There is constant anxiety, and out of that anxiety comes a feeling of
heat. It is like entering a hot room—we feel claustrophobic and there is
no fresh air. That claustrophobia leads us to contract our sense
perceptions.
When
there is one hundred percent claustrophobia—the full heat of
neurosis—we can’t see, we can’t smell, we can’t taste, we can’t hear, we
can’t feel. Our sense perceptions are numbed, which is a great obstacle
to creating a work of art.
Some
people say that if there were no neurosis, they could not become good
artists. This view of art is the opposite of a sense of peace and
coolness. It undermines the possibility of intrinsic beauty.
Fundamentally, art is the expression of unconditional beauty, which
transcends the ordinary beauty of good and bad.
From
that unconditional beauty, which is peaceful and cool, arises the
possibility of relaxing, and thereby perceiving the phenomenal world and
one’s own senses properly.
This
is not a question of whether you have talent or not. Everybody has the
tendency toward intrinsic beauty and intrinsic goodness, and talent
comes along with that automatically. When your visual and auditory world
is properly synchronized and you have a sense of humor, you are able to
perceive the phenomenal world fully and truly. That is talent. Talent
comes from the appreciation of basic beauty and basic goodness, which
arises from the fundamental peace and coolness of dharma.
When
we begin to perceive the phenomenal world with that sense of basic
goodness, peace, and beauty, conflict begins to subside and we start to
perceive our world clearly and thoroughly. There are no questions, no
obstacles. As anxiety sub- sides, sense perceptions become workable
because they are no longer distorted by any neurosis. Through the
practice of meditation, we can relate with our thoughts, our mind, and
our breath and begin to discover the clarity of our sense perceptions
and our thinking process. That enables us to become dharmic people and
true artists. When
we begin to realize that the principle of dharma exists within us, the
heat of neurosis is cooled and pure insight takes place. Because
restfulness exists beyond the neurosis, we begin to feel good about the
whole thing. We could safely say that the principle of art is related
with this idea of trust and relaxation. Such trust in ourselves comes
from realizing that we do not have to sacrifice ourselves to neurosis.
And relaxation can happen because such trust has become a part of our
existence. Therefore, we feel we can afford to open our eyes and all our
sense perceptions fully. 2. Genuineness When
relaxation develops in us, through letting go of neurosis and
experiencing some sense of space and cool fresh air around us, we begin
to feel good about ourselves. We feel that our existence is worthwhile.

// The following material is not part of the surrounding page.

Relaxed crystal structures

Fe3GaTe2 (P63/mmc), relaxed in PBEsol:
{"group": "P6_3/mmc", "cell": {"a": 3.996, "c": 16.139}, "sites": [["Fe", "4e", 0, 0, 0.676], ["Fe", "2c", "1/3", "2/3", 0.25], ["Ga", "2d", "1/3", "2/3", 0.75], ["Te", "4f", "1/3", "2/3", 0.0947]]}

In turn we feel that our communication with others could also be
worthwhile and pure and good. On the whole we begin to feel that we are
not cheating anybody; we are not making anything up on the spot. We
begin to feel that we are fully genuine. From that point of view, one of
the basic principles of a work of art is the absence of lying. Genuine
art tells the truth. Dharma
art means not creating further pollution in society; dharma art means
creating greater vision and greater sanity. Art has to be done with
genuineness, as it actually is, in the name of basic beauty and basic
goodness. When basic goodness or basic beauty is not being expressed,
what you do is neurotic and destructive, and cultivating other people’s
sanity becomes difficult. Nonetheless, you cannot take the easy way out
for the sake of making lots of money or becoming a big name. There has
to be the basic integrity of maintaining our human society in a state of
sanity. That is and should be the only way to work with art. The
purpose of a work of art is bodhisattva action. This means that your
production, manifestation, demonstration, and performance should be
geared toward waking people up from their neurosis. The name artist
is not a trademark. The problem of the modern age is that everyone has
become merchandised, everybody is a mercenary, and everybody has to have
a label: either you are a dentist, an artist, a plumber, a dishwasher,
or whatever. And the label of “artist” is the biggest problem of all.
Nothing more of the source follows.